First staged in 1992 in Shinjuku with 22 young actors, "Ice cream Man" is here reduced to a cast of 20 and set at a driving-school camp, where students stay at a mountain lodge for a week or so and take intensive lessons. Onstage, we see a lobby where the would-be drivers come to read newspapers, make phone calls or just to chat with one another. We gradually get to know them through their conversations, and, initially, it seems to be a friendly, jovial group. There is, for example, a man called Notsubo (Cho Songha) who has failed his test so many times that he has been there for six months. We are also introduced to Mizuno (Issei Takahashi), who is involved in a love triangle at the lodge, and to a woman teacher, Jonouchi (Naoko Sato).
A young school staff member, Sanae (Kami Hiraiwa), works at the front desk in the lobby. One day, Sanae's sister (Hijiri Kojima) turns up out of the blue from Tokyo in a flashy sports car. It appears that her relationship with her her fiance is on the rocks. From that moment onward, things go downhill as small problems and conflicts develop among the students and these people -- who had thought themselves to be typical, friendly and polite Japanese -- begin to confront their own frustrations and arrogance for the first time. Finally, the whole little society goes crazy, resulting in mental breakdowns all around and two corpses. The only one to retain his own sanity is Abe (Koen Kondo), a genuinely easygoing student who is forever eating ice cream.

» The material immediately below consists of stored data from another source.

Properties predicted by machine learning for known or invented materials (not calculations).

TaMgCsO₄ (I4̄); ML-r2SCAN+rVV10, averaged at 300 K; mean hole effective mass mh* 6.8 m₀
Ti4ZnSi7 (P-1), Zn and Si on each other's sites, charge: 0; ML-r2SCAN meta-GGA; energy required to interchange two atoms on nearby lattice sites 0.27 eV
Sc₂ZrN (Cmmm), (100) face; ML-r2SCAN meta-GGA; vacuum work function 3.45 eV
melt-quenched amorphous Ge₀.₃₈Si₀.₁₇Te₀.₁₆Se₀.₂₉; ML-r2SCAN+D3 (remark: a learned potential made the glass); estimated band gap Eg excluding band-tail states 1.30 eV
CuScP₂ (Fmm2); ML-r2SCAN meta-GGA; estimated VBM–CBM gap 0.00 eV
HfIr₃ (110) (Pm3̄m)/CuGaSe₂ (101) (I4̄2d) interface, coincidence cell 2; ML-r2SCAN+rVV10 (remark: this method failed a lab check); work of separation 2.53 J/m2
a-SiO₂ with an InNi metal gate; ML-r2SCAN meta-GGA (remark: a learned potential made the glass; this method failed a lab check); EWF 4.08 eV
amorphous Si64Al36 oxynitride with 23% N; ML-r2SCAN with HSE06's shift (remark: a learned potential made the glass; this method failed a lab check); estimated Tauc gap 5.70 eV
melt-quenched amorphous Ge₀.₁₂Sb₀.₁₃Se₀.₇₅; an ML model of a learned potential; mass per unit volume 4.45 g cm⁻³
melt-quenched amorphous Si₀.₄₁As₀.₁Sb₀.₂Se₀.₂₉; ML-r2SCAN+D3 (remark: a learned potential made the glass); estimated band gap Eg excluding band-tail states 1.43 eV
amorphous Si36Se64; ML-r2SCAN with HSE06's shift (remark: a learned potential made the glass; this method failed a lab check); estimated Tauc gap 2.59 eV
barium iodate (C2), (111̄) face; ML-r2SCAN meta-GGA; IP 6.69 eV
weberite calcium pyroantimonate, Co(Ca); ML-r2SCAN with HSE06 band edges (remark: further charges may be stable); E(0/-1) - E_VBM 3.76 eV
SnZnRu₂Ba (Imm2); ML-r2SCAN meta-GGA; estimated VBM–CBM gap 0.00 eV
Zn₂Li₅N₃ (R3m), V(Li); ML-HSE06 hybrid DFT (remark: further charges may be stable); E(0/-1) - E_VBM 0.21 eV
AgGaSe₂ (101) (I4̄2d) contacted by LaSe (100) (Fm3̄m); ML-r2SCAN+rVV10 with HSE06 band edges (remark: this method failed a lab check); n-type barrier height 0.09 eV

Compound	Space group	Functional	Bulk modulus [GPa]
Li₂Zr₃N₄	P3m1	ML-PBEsol	167
NiPt2S6	C2/m	ML-r²SCAN+rVV10	46.2
ZrRhIrIn	I4̄m2	ML-r2SCAN	200
Y₅Zn	P4/mbm	ML-r2SCAN	44.4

Within ML-r²SCAN with HSE06's shift, amorphous Nb2O5-TiO2-SiO2 (molar ratio 37.9:33.1:29) (remark: a learned potential made the glass; this method failed a lab check) is found to have an estimated Tauc optical gap of 4.2 eV.

Zr2Ru5GaSi2 (space group P4/mbm) was studied in ML-DFT (r2SCAN), where its formation energy equals -0.8 eV atom⁻¹.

Formula	Method	Remark	Result
amorphous S47As34Ga19	ML-HSE06 hybrid DFT	a learned potential made the glass	predicted gap without tail states 2.19 eV
amorphous La75Si16Ti9 oxide	ML-HSE06 hybrid DFT	a learned potential made the glass	predicted gap with tail states 4.97 eV
amorphous Te70Ge23Ga7	ML-r2SCAN+D3	a learned potential made the glass	predicted gap without tail states 0.93 eV
amorphous S37Sb30As21Al9Te3	ML-r2SCAN+D3	a learned potential made the glass	predicted gap without tail states 1.42 eV
amorphous Sr0.6Si0.4O1.02N0.25	ML-r2SCAN meta-GGA	a learned potential made the glass	predicted gap with tail states 2.79 eV
amorphous Ga78Ge14Sb8	ML-HSE06 hybrid DFT	a learned potential made the glass	predicted gap without tail states 1.75 eV
amorphous Y0.47Si0.44Ti0.09O0.94N0.55	ML-HSE06 hybrid DFT	a learned potential made the glass	predicted gap with tail states 3.57 eV
amorphous Ge34Se30S24Te12	ML-HSE06 hybrid DFT	a learned potential made the glass	predicted gap without tail states 2.06 eV
amorphous Sb16Se84	ML-HSE06 hybrid DFT	a learned potential made the glass	predicted gap without tail states 1.65 eV
amorphous TeO2-La2O3-Y2O3 (molar ratio 63:29.5:7.5)	ML-HSE06 hybrid DFT	a learned potential made the glass	predicted gap with tail states 4.02 eV
amorphous Al38Mg37Si19Ti6 oxide	ML-HSE06 hybrid DFT	a learned potential made the glass	predicted gap with tail states 4.77 eV
amorphous Ti68Ga19Al13 oxide	ML-r2SCAN meta-GGA	a learned potential made the glass	predicted gap with tail states 2.90 eV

Formula, Symmetry, Theory, Remark, Result
Rh(110)/monolayer PtTe2, -, ML-r²SCAN+rVV10, -, work of separation without relaxation 2.33 J/m²
Gd(SbO3)3, "P21/c, No. 14", ML-DFT-r2SCAN, -, bulk modulus K 151 GPa
largely disordered Ta3Ca on amorphous Al2O3 with 4.5 O/nm² between them, -, ML-DFT-r2SCAN, a learned potential made the glass, ideal work of separation with unrelaxed surfaces 2.89 J/m²
Na2HgF4, "Pca21, No. 29", ML-DFT-HSE06, -, high-frequency relative permittivity 2.27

Machine-learning estimates for materials that may not exist (not first-principles results)

According to ML-r2SCAN meta-GGA, Mg3PdCo2 [Cmmm] has a Fermi-level density of states g(EF) in the presence of SOC of 0.343 per eV per atom.

At the ML-r²SCAN+rVV10 level, La3BPSe2 [P21/c] shows a Fermi-level density of states g(EF) in the presence of SOC of 0.280 per eV per atom.

At the ML-r2SCAN meta-GGA level, Pt3AuRh2 [Cmmm] shows a Fermi-level density of states g(EF) in the presence of SOC of 1.25 per eV per atom.

According to ML-r2SCAN meta-GGA, AgCo3VLi6Sr2Ge [Pm] has a Fermi-level density of states g(EF) in the presence of SOC of 0.353 per eV per atom.

According to ML-r²SCAN+rVV10, Ag5TlTe6 [C2/m] has a Fermi-level density of states g(EF) in the presence of SOC of 0.485 per eV per atom.

According to ML-r²SCAN+rVV10, NaMn3Se6 [P-3m1] has a Fermi-level density of states g(EF) in the presence of SOC of 0.348 per eV per atom.

According to ML-r2SCAN meta-GGA, Y2Ir4GaGe3 [P-4m2] has a Fermi-level density of states g(EF) in the presence of SOC of 0.584 per eV per atom.

At the ML-r2SCAN meta-GGA level, Au2SnY2Tb2La2 [P4_2/mnm] shows a Fermi-level density of states g(EF) in the presence of SOC of 0.88 per eV per atom.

Properties predicted by machine learning for materials that may not exist (not simulated directly):

Task: estimate the ML-r2SCAN result for the (106) surface plane of ZnAg2Sc3 [P4/mmm, No. 123].
Answer: workfunction 3.62 eV

Task: estimate the ML-r2SCAN result for the (10-12) surface plane of AlW2Ti2ZrC4 [P63/mmc, No. 194].
Answer: workfunction 3.97 eV

Q: What does ML-r2SCAN give for the (21-30) surface of CaCd3Al2 [P6/mmm]?
A: The workfunction is 3.71 eV.

Q: What does ML-r2SCAN give for the (01-15) surface of La2Rh3Au [R-3m]?
A: The workfunction is 3.23 eV.

Q: What does ML-r2SCAN+rVV10 give for the (001) surface of NdAg3As [Cmme]?
A: The workfunction is 4.02 eV.

Task: estimate the ML-r2SCAN result for the (211) surface of Sc2TcAg [Fm-3m].
Answer: workfunction 3.43 eV

Q: What does ML-r2SCAN+rVV10 give for the (311) surface of SiSe [Fm-3m]?
A: The workfunction is 4.34 eV.

Task: estimate the ML-r2SCAN+rVV10 result for the (011) surface plane of SnAlSr2Se5 [Cmc21, No. 36].
Answer: workfunction 4.88 eV

Task: estimate the ML-r2SCAN result for the (102) surface plane of Zn5PtRh4 [P4/mmm, No. 123].
Answer: workfunction 4.73 eV

Q: What does ML-r2SCAN give for the (01-12) surface plane of W3TaZr2 [R-3m, No. 166]?
A: The workfunction is 3.82 eV.

Task: estimate the ML-r2SCAN result for the (01-12) surface plane of NbTaN3 [R-3, No. 148].
Answer: workfunction 3.64 eV

Q: What does ML-r2SCAN give for the (0001) surface plane of Zr3GeCN [P-3m1, No. 164]?
A: The workfunction is 4.69 eV.

Q: What does ML-r2SCAN+rVV10 give for the (01-11) surface plane of Ga4SbPbS10 [P3m1, No. 156]?
A: The workfunction is 5.67 eV.

Task: estimate the ML-r2SCAN+rVV10 result for the (023) surface plane of Sc4AsO2 [Cmcm, No. 63].
Answer: workfunction 3.29 eV

Task: estimate the ML-r2SCAN result for the (321) surface plane of GaTc2Ti [Im-3m, No. 229].
Answer: workfunction 4.19 eV

Task: estimate the ML-r2SCAN result for the (031) surface plane of ZnPtHf [Pnma, No. 62].
Answer: workfunction 4.13 eV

Learned estimates of DFT results:

Ga3UCl7 (P1); ML-HSE06; predicted direct band gap: 2.41 eV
Estimates from a network trained on simulations

Li1 Nb3 O8 [Cmcm, No. 63], substitutional C on the O site | ML-HSE06 (remark: further charges may be stable) | (−1/0) CTL below the CBM 1.35 eV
Properties predicted by machine learning (not first-principles results):

Calculations on melt-quenched amorphous 42.9In2O3-41.4ZnO-15.7SnO2 (mol%) with ML-r2SCAN (remark: a learned potential made the glass) yield a static dielectric constant of 15.4.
Predictions of a model fitted to DFT for materials that may not exist (not first-principles results).

Task: estimate the ML-r2SCAN+rVV10 with HSE06 band edges result for the SrCO3 (001) [Pnma]/CuInS2 (110) [I-42d] interface.
Answer: valence band offset (SrCO3 relative to CuInS2) -2.30 eV

Task: estimate the ML-HSEsol result for EuGa16Te31 (space group P1).
Answer: predicted E_gap 1.00 eV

Approximate values from a learned model:

ML-r2SCAN run on Nd4Ag3Pd3Au4 (space group Imm2, no. 44) (remark: 4f levels left out) finished: estimated energy band gap = 0.0 eV
ML-r2SCAN run on Pd23AlSb12Sr12 (space group R3, no. 146) finished: estimated energy band gap = 0.0 eV
ML-r²SCAN+rVV10 run on C3Bi4 (space group P-43m, no. 215) finished: estimated energy band gap = 0.0 eV
ML-r2SCAN run on Mg5TiMnGa4Au (space group P31m, no. 157) finished: estimated energy band gap = 0.0 eV
ML-r2SCAN run on NbRuRhCo (space group Pmmm, no. 47) finished: estimated energy band gap = 0.0 eV
ML-r2SCAN run on Rh3Ge7 (space group Im-3m, no. 229) finished: estimated energy band gap = 0.0 eV
ML-r2SCAN run on Ba7Sc5Hg6Au3 (space group P-3, no. 147) finished: estimated energy band gap = 0.0 eV
ML-r²SCAN+rVV10 run on Mg2Ti3O8 (space group C2/m) finished: estimated energy band gap = 3.0 eV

{"formula": "amorphous Si47Al30Li14Ba9 oxide", "xc": "ML-r2SCAN+rVV10", "remark": "a learned potential made the glass", "volumetric mass density [g/cc]": 2.80}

# Learned estimates of DFT results (not simulated directly)

compound, method, remark, static dielectric constant
32.5B₂O₃-30.1Sc₂O₃-37.4SiO₂ glass (mol%), ML-r2SCAN, a learned potential made the glass, 8.2
amorphous Ge18S82, ML-r2SCAN, a learned potential made the glass, 5.16
amorphous In75Y25 oxide, ML-r2SCAN, a learned potential made the glass, 16.7
88.3SiO₂-7.8Al₂O₃-3.9P₂O₅ glass (mol%), ML-r2SCAN, a learned potential made the glass, 4.07
72.6SiO₂-27.4Y₂O₃ glass (mol%), ML-r2SCAN, a learned potential made the glass, 9.6
41ZnO-29SnO₂-21GeO₂-9SiO₂ glass (mol%), ML-r2SCAN, a learned potential made the glass, 11.8
40.3B₂O₃-27.7Al₂O₃-16.8TiO₂-15.1SiO₂ glass (mol%), ML-r2SCAN, a learned potential made the glass, 5.91
amorphous Te48Zn20Sn16Hf16 oxide, ML-r2SCAN, a learned potential made the glass, 16.4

Estimates, from a fitted model

For each compound: ML-estimated lattice constant c [Angstrom]; ML-estimated volume per atom [Å³]; ML-estimated thermal conductivity [W/(m K)]
I4/m HoMn$_{4}$: 5.09 15.9 4.44
R$\bar{3}$m Sb$_{2}$Te$_{1.8}$Se$_{1.2}$: 30.47 30 1.05
P6/mmm Tm$_{0.9}$Fe$_{6}$Sn$_{5.5}$Al$_{0.5}$: 9.52 16.7 5.6
P6$_{3}$mc Cd$_{0.8}$Ni$_{0.2}$S: 9.10 23 2.50
R$\bar{3}$m Lu$_{2}$O$_{18}$Sr$_{6}$W$_{3}$: 15.96 13.5 1.86
P$\bar{3}$m1 Lu$_{2}$GeI$_{2}$: 15.42 32 1.47
P-421m La2Be2GeTe7: 7.07 30 1.01
P6$_{3}$/m H$_{3}$Pb$_{5}$BrO$_{12}$: 6.67 14.3 1.01
P6$_{3}$/mmc DyGa$_{3}$C$_{3}$: 17.90 13.2 8.9
P4/nmm ZrVTe: 8.44 21 6.7
P$\bar{6}$2m Eu$_{2}$Cu$_{4}$As$_{3}$: 7.92 18.3 7.7
I4/mmm EuPt$_{5}$Al: 8.59 17.0 18.5
I4$_{1}$/amd PbAu$_{2}$O$_{2}$: 9.80 17.5 1.29
P4/mbm Tm$_{2}$Te$_{2}$Sn: 8.74 29 7.9
P$\bar{4}$2$_{1}$m Ce$_{2}$Be$_{2}$GeO$_{7}$: 5.23 12.0 3.49
P321 Ca$_{3}$VFe$_{3}$Ge$_{2}$O$_{14}$: 5.28 12.5 1.83
P42/mnm CsAg5S3: 4.806 23 0.231
P$\bar{6}$2m SrMgPd: 6.54 25 35.0
P42/mnm Hf2Si2Sn: 6.04 18.2 17.1
I4/mmm Sr$_{2}$CaN$_{2}$: 10.72 21 2.45
R$\bar{3}$m Ti$_{2.7}$Zr$_{1.3}$N$_{2.48}$: 18.82 12.5 26.0
P-62m YbCoSb: 4.651 19.8 2.81
P4/nmm BaAu2As2: 10.42 23 8.8
P4/nmm SrP$_{2}$Sn$_{2}$: 18.32 26 2.72
R$\bar{3}$m YB$_{2}$C: 10.36 11.0 38.7
Co2 Ho1 P2 (I4/mmm): 9.20 13.8 24.0
P63/mmc EuPIr: 9.09 20 7.1
R$\bar{3}$m InHg$_{0.4}$Pb$_{0.6}$: 10.47 27 26.6
R-3 KAgF6: 8.28 14.6 1.45
R$\bar{3}$ CaZnC$_{1.9}$Se$_{0.1}$O$_{6}$: 18.58 10.8 2.92
P4/mmm RbSr$_{1.6}$Mn$_{0.4}$Nb$_{3}$O$_{10}$: 16.11 14.1 1.65
P41212 NaCoAs2HClO7: 10.96 13.0 1.81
compound, space group, case, method, remark, result
intermetallic Pd₂ZrAl, Fm3̄m, "neutral vacant Pd site (VPd), Pd-rich", ML-r²SCAN, -, formation energy 1.4 eV
HfTi7Mn3Ge6C5, C2/m, -, ML-r²SCAN, -, formation energy -0.7 eV per atom
BaAs₂ (barium arsenide), Pc, "As-site S (SAs), in the growth limit that most favours this defect", ML-r²SCAN+rVV10 with HSE06 band edges, further charges may be stable, formation energy with Fermi level in mid gap 1.6 eV
Cd₂Si₂SbAs₃, C2, "(As_Sb + Sb_As) defect complex, charge: 0", ML-r²SCAN+rVV10, -, energy to exchange two nearby atoms 0.0 eV
cubic RbI(110) on orthorhombic AlGaN₂(010) [wurtzite (10-10)], -, -, ML-r²SCAN+rVV10 with HSE06 band edges, -, valence offset (film less substrate) -0.5 eV
Cu₂CoSnTe₃S, Cm, "(Cu_Co + Co_Cu) defect complex, charge: 0", ML-r²SCAN+rVV10, -, energy to exchange two nearby atoms 0.1 eV
"In₀.₆₂₅Al₀.₃₁₂₅Ga₀.₀₆₂₅P/AlₓGa₁₋ₓAs (x = 0.6875) interface, (001) orientation, at the in-plane lattice constant of InP", -, -, ML-HSE06 with spin–orbit coupling, this method failed a lab check, hole barrier from the first layer into the second -0.3 eV
MoN on AlP(110), -, -, ML-r²SCAN, -, interface energy -2.5 J/m²
two-layer MnTa₂F₁₂ slab, -, -, ML-r²SCAN+rVV10, this method failed a lab check, work of separation 0.30 J/m²
CaFeSe4, I41/a, -, ML-r²SCAN+U, -, shear modulus 17 GPa
Ca2NiGe2, C2/m, -, ML-r²SCAN, -, bulk modulus 63 GPa
Ba₂ScReO₆ (barium scandium rhenium oxide), Fm3̄m, -, ML-GGA-PBEsol, -, formation energy -2.8 eV per atom
"Se-Ge-Sb glass (28 at.% Ge and 20 at.% Sb, balance Se)", -, -, ML-r²SCAN+rVV10, a learned potential made the glass, Young's modulus 24 GPa
face-centered cubic palladium, -, dilute Au impurity, ML-r²SCAN, -, heat of solution from its element -0.1 eV
LuVO4, C2/c, "Ce on Lu's site, in the growth that favours it most", ML-r²SCAN with HSE06 band edges, further charges may be stable, formation energy with Fermi level in mid gap -0.3 eV
Y₂In₁₂Si₂Ge₃Se, Immm, -, ML-r²SCAN, -, formation energy -0.2 eV per atom
RuZnSi₄ (ruthenium zinc silicide), I4/mcm, -, ML-r²SCAN, -, formation energy -0.2 eV per atom
Tl₃CaNi₂F₉ (thallium calcium nickel fluoride), P3̄m1, -, ML-r²SCAN+U, -, hole mass 4 m_e
TiMnCr₆Si₂ (titanium manganese chromium silicide), R3m, -, ML-r²SCAN, -, bulk modulus 178 GPa
Ti₁₆V₃TcN₁₉ (titanium vanadium technetium nitride), C2/m, -, ML-r²SCAN, -, shear modulus 192 GPa
"In₀.₈₇₅Ga₀.₁₂₅N₀.₄₃₇₅Sb₀.₅₆₂₅/In₀.₃₇₅Al₀.₅Ga₀.₁₂₅As interface, (001) orientation, at the in-plane lattice constant of InP", -, -, ML-HSE06 with spin–orbit coupling, this method failed a lab check, hole barrier from the first layer into the second 1.0 eV
Rh(111)/SnO₂(100), -, -, ML-r²SCAN+rVV10 with HSE06 band edges, -, electron barrier 0.2 eV
MgBe3TiB3Nb3O18, P-6c2, -, "ML-r²SCAN, quasi-harmonic to first order", -, mean linear thermal expansion at 300 K by r2SCAN 4 10⁻⁶/K
Cs₂SbO₃F, Pnma, -, ML-r²SCAN, -, shear modulus 9 GPa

Written some 13 years ago, this play seems to be an uncannily accurate forecast of the general breakdown of social communication in today's Japan. Wonderfully acted here, this is a great, well-balanced group drama directed by the playwright himself. Anyone who wants to know just how weird the Japanese can be need go no further than Shimokitazawa's Suzunari Theatre.
"Hakone Gora Hotel" runs till June 8 at the New National Theatre, a 2-minute walk from Hatsudai Station on the Keio New Line. For more details call the New National Theatre at (03) 5352-9999 or see www.nntt.jac.go.jp
"Ice cream Man" runs till May 29 at the Suzunari Theatre, a 5-minute walk from Shimokitazawa Station on the Odakyu and Inokashira lines. "Center gai" and "Tonarinon Otoko" continue till June 26.